Aim of the task | Whenever a line below includes the string "ScSI", show it.

Provided information |
# # # #
Ni -6.485 10.786 17.66
P -3.107 3.957 17.988
Ni -4.332 16.237 18.009
P 1.215 3.94 18.077
P -3.123 12.842 18.088
Ni -0.053 7.256 18.264
Ni -4.356 7.352 18.272
Ni -2.275 5.927 18.6
P -0.975 9.221 18.641
Ni 2.126 5.891 18.708
P 3.317 9.204 18.731
P -5.287 9.299 18.753
Ni -2.242 14.801 18.786
Ni -0.036 2.404 19.032
Ni -0.022 11.363 19.022
Ni -4.327 11.351 19.067
Ni 1.161 9.196 19.229
Ni -7.427 9 19.338
Ni -3.066 9.239 19.36
In -4.333 5.021 20.139
In -0.519 4.804 20.184
In -4.36 15.596 20.47
In -5.901 12.946 20.567
In 1.193 7.234 20.796
In -2.366 7.272 20.819
In 2.04 11.072 20.764
In -2.753 12.942 20.837
In -5.808 7.549 20.887
In -1.171 10.283 21.161
In -7.718 10.59 21.335
In -4.397 10.264 21.438
In -3.248 4.326 23.035
In 0.032 4.392 23.321
In -3.886 16.091 23.506
In -1.179 1.388 23.651
In -4.858 7.049 23.708
In -1.64 7.087 23.723
In 1.558 7.247 23.706
In -5.409 13.151 23.72
In 0.055 10.195 23.819
In -2.134 13.043 23.786
In -6.439 9.999 23.932
In -3.124 9.958 24.007
In -1.416 2.888 26.426
In -3.215 5.836 26.426
In 0.023 5.836 26.426
In -8.251 8.784 26.426
In -5.013 8.784 26.426
In -1.776 8.784 26.426
In 1.462 8.784 26.426
In -6.812 11.732 26.426
In -3.574 11.732 26.426
In -0.337 11.732 26.426
In -5.373 14.68 26.426
In -2.135 14.68 26.426
In 0.268 1.882 29.067
In -1.53 4.83 29.067
In 1.708 4.83 29.067
In -6.567 7.779 29.067
In -3.329 7.779 29.067
In -0.091 7.779 29.067
In 3.147 7.779 29.067
In -5.128 10.727 29.067
In -1.89 10.727 29.067
In 1.348 10.727 29.067
In -3.689 13.675 29.067
In -0.451 13.675 29.067
In -3.106 3.804 31.779
In 0.131 3.804 31.779
In -4.905 6.753 31.779
In -1.667 6.753 31.779
In 1.57 6.753 31.779
In -6.704 9.701 31.779
In -3.466 9.701 31.779
In -0.228 9.701 31.779
In 3.009 9.701 31.779
In -5.265 12.649 31.779
In -2.027 12.649 31.779
In -3.826 15.597 31.779

Relaxed structures: SmCd

In SmCd, every Sm atom was replaced by Y or Lu. Each began in the structure of SmCd, and the atoms and the lattice relaxed within its symmetry.

SmCd (Pm-3m), spin-polarized, relaxed in r2SCAN (VASP):
{"group": "Pm-3m", "cell": {"a": 3.878}, "sites": [["Cd", "1a", 0, 0, 0], ["Sm", "1b", 0.5, 0.5, 0.5]]}

LuCd (Pm-3m), held on the lattice of SmCd, relaxed in PBEsol (VASP):
{"group": "Pm-3m", "cell": {"a": 3.813}, "sites": [["Cd", "1a", 0, 0, 0], ["Lu", "1b", 0.5, 0.5, 0.5]]}

LuCd (Pm-3m), held on the lattice of SmCd, relaxed in r2SCAN (VASP):
{"group": "Pm-3m", "cell": {"a": 3.879}, "sites": [["Cd", "1a", 0, 0, 0], ["Lu", "1b", 0.5, 0.5, 0.5]]}
Relaxed structures: LaLuZr2O7

In LaLuZr2O7, every La atom was replaced by Al, Sc or Y. Each began in the structure of LaLuZr2O7, and the atoms and the lattice relaxed within its symmetry.

YLuZr2O7 (Imma), held on the lattice of LaLuZr2O7, relaxed in PBEsol:
{"group": "Imma", "cell": {"a": 7.45, "b": 7.457, "c": 10.567}, "sites": [["Lu", "4b", 0, 0, 0.5], ["O", "4e", 0, 0.25, 0.0907], ["O", "4e", 0, 0.25, 0.3784], ["O", "4e", 0, 0.25, 0.6601], ["O", "16j", 0.2159, 0.0353, 0.8756], ["Y", "4c", 0.25, 0.25, 0.25], ["Zr", "4a", 0, 0, 0], ["Zr", "4d", 0.25, 0.25, 0.75]]}
Relaxed crystal structures

Ta3SI7 (P3m1), relaxed in r2SCAN+D3:
{"group": "P3m1", "cell": {"a": 7.571, "c": 6.784}, "sites": [["Ta", "3d", 0.1283, 0.8717, 0], ["S", "1a", 0, 0, 0.2535], ["I", "1b", "1/3", "2/3", 0.7883], ["I", "3d", 0.5021, 0.4979, 0.2286], ["I", "3d", 0.8313, 0.1687, 0.7262]]}

Ta3SBr7 (Cm), relaxed in r2SCAN+D3:
{"group": "Cm", "cell": {"a": 12.277, "b": 7.085, "c": 8.788, "beta": 133.82}, "sites": [["Ta", "2a", 0.135, 0, 0], ["Ta", "4b", 0.9336, 0.2007, -0.0013], ["S", "2a", 0.1362, 0, 0.2737], ["Br", "2a", 0.2254, 0, 0.7803], ["Br", "2a", 0.6137, 0, 0.2228], ["Br", "4b", 0.3612, 0.2535, 0.2237], ["Br", "2a", 0.6989, 0, 0.73], ["Br", "4b", 0.9535, 0.2532, 0.7322]]}

Nb3SI7 (P3m1), relaxed in r2SCAN+D3:
{"group": "P3m1", "cell": {"a": 7.608, "c": 6.769}, "sites": [["Nb", "3d", 0.1293, 0.8707, 0], ["S", "1a", 0, 0, 0.2511], ["I", "1b", "1/3", "2/3", 0.7858], ["I", "3d", 0.5021, 0.4979, 0.2311], ["I", "3d", 0.8314, 0.1686, 0.7263]]}

Ta3SI4Br3 (P3m1), relaxed in r2SCAN+D3:
{"group": "P3m1", "cell": {"a": 7.372, "c": 6.539}, "sites": [["Ta", "3d", 0.1314, 0.8686, 0], ["S", "1a", 0, 0, 0.2639], ["I", "1b", "1/3", "2/3", 0.771], ["Br", "3d", 0.4999, 0.5001, 0.2123], ["I", "3d", 0.83, 0.17, 0.7149]]}

Cd2SI2 (P3m1), relaxed in r2SCAN+D3:
{"group": "P3m1", "cell": {"a": 4.209, "c": 10.271}, "sites": [["I", "1a", 0, 0, 0], ["Cd", "1b", "1/3", "2/3", 0.1808], ["S", "1c", "2/3", "1/3", 0.2921], ["Cd", "1c", "2/3", "1/3", 0.5239], ["I", "1b", "1/3", "2/3", 0.6765]]}

Cu6SI4 (P3m1), relaxed in r2SCAN+D3:
{"group": "P3m1", "cell": {"a": 4.102, "c": 17.394}, "sites": [["I", "1a", 0, 0, 0], ["Cu", "1b", "1/3", "2/3", 0.0752], ["Cu", "1a", 0, 0, 0.1482], ["S", "1b", "1/3", "2/3", 0.2072], ["Cu", "1c", "2/3", "1/3", 0.2026], ["Cu", "1b", "1/3", "2/3", 0.3373], ["I", "1c", "2/3", "1/3", 0.3985], ["Cu", "1c", "2/3", "1/3", 0.5477], ["I", "1a", 0, 0, 0.6014], ["Cu", "1a", 0, 0, 0.7517], ["I", "1b", "1/3", "2/3", 0.8055]]}

ScSI (Pmmn), relaxed in r2SCAN+D3:
{"group": "Pmmn", "origin": 2, "cell": {"a": 3.899, "b": 5.064, "c": 8.969}, "sites": [["Sc", "2b", 0.25, 0.75, 0.112], ["S", "2a", 0.25, 0.25, 0.0761], ["I", "2a", 0.25, 0.25, 0.6523]]}

ScSI (P3m1), relaxed in PBE:
{"group": "P3m1", "cell": {"a": 3.918, "c": 7.159}, "sites": [["Sc", "1a", 0, 0, 0], ["S", "1b", "1/3", "2/3", 0.1537], ["I", "1c", "2/3", "1/3", 0.7219]]}

TaHS2 (P3m1), relaxed in PBE:
{"group": "P3m1", "cell": {"a": 3.378, "c": 6.48}, "sites": [["Ta", "1a", 0, 0, 0], ["S", "1b", "1/3", "2/3", 0.2334], ["S", "1b", "1/3", "2/3", 0.762], ["H", "1b", "1/3", "2/3", 0.4566]]}

TaHS2 (P63/mmc), relaxed in r2SCAN+D3:
{"group": "P6_3/mmc", "cell": {"a": 3.323, "c": 12.634}, "sites": [["Ta", "2b", 0, 0, 0.25], ["S", "4f", "1/3", "2/3", 0.1215], ["H", "2d", "1/3", "2/3", 0.75]]}

TaHS2 (Cm), relaxed in r2SCAN+D3:
{"group": "Cm", "cell": {"a": 5.759, "b": 10.007, "c": 6.605, "beta": 107.15}, "sites": [["Ta", "2a", 0.3125, 0, 0], ["Ta", "4b", 0.8297, 0.1704, -0.0016], ["S", "2a", 0.7434, 0, 0.2418], ["S", "4b", 0.7406, 0.3357, 0.2554], ["S", "2a", 0.5799, 0, 0.7529], ["S", "4b", 0.5687, 0.3357, 0.7428], ["H", "4b", -0.0076, 0.3345, -0.0007], ["H", "2a", 0.8288, 0, 0.4569]]}

Mg2SI2 (P3m1), relaxed in r2SCAN+D3:
{"group": "P3m1", "cell": {"a": 4.098, "c": 10.084}, "sites": [["I", "1a", 0, 0, 0], ["Mg", "1b", "1/3", "2/3", 0.1808], ["S", "1c", "2/3", "1/3", 0.2915], ["Mg", "1c", "2/3", "1/3", 0.518], ["I", "1b", "1/3", "2/3", 0.667]]}

Hg2SI2 (P3m1), relaxed in PBE:
{"group": "P3m1", "cell": {"a": 4.342, "c": 10.816}, "sites": [["I", "1a", 0, 0, 0], ["Hg", "1b", "1/3", "2/3", 0.1706], ["S", "1c", "2/3", "1/3", 0.2769], ["Hg", "1c", "2/3", "1/3", 0.4992], ["I", "1b", "1/3", "2/3", 0.6503]]}

Ta3SeI7 (P3m1), relaxed in r2SCAN+D3:
{"group": "P3m1", "cell": {"a": 7.588, "c": 6.845}, "sites": [["Ta", "3d", 0.1291, 0.8709, 0], ["Se", "1a", 0, 0, 0.2744], ["I", "1b", "1/3", "2/3", 0.7886], ["I", "3d", 0.5018, 0.4982, 0.2255], ["I", "3d", 0.8312, 0.1688, 0.7294]]}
# # # #
Result of the task |
ScSI (Pmmn), relaxed in r2SCAN+D3:
ScSI (P3m1), relaxed in PBE:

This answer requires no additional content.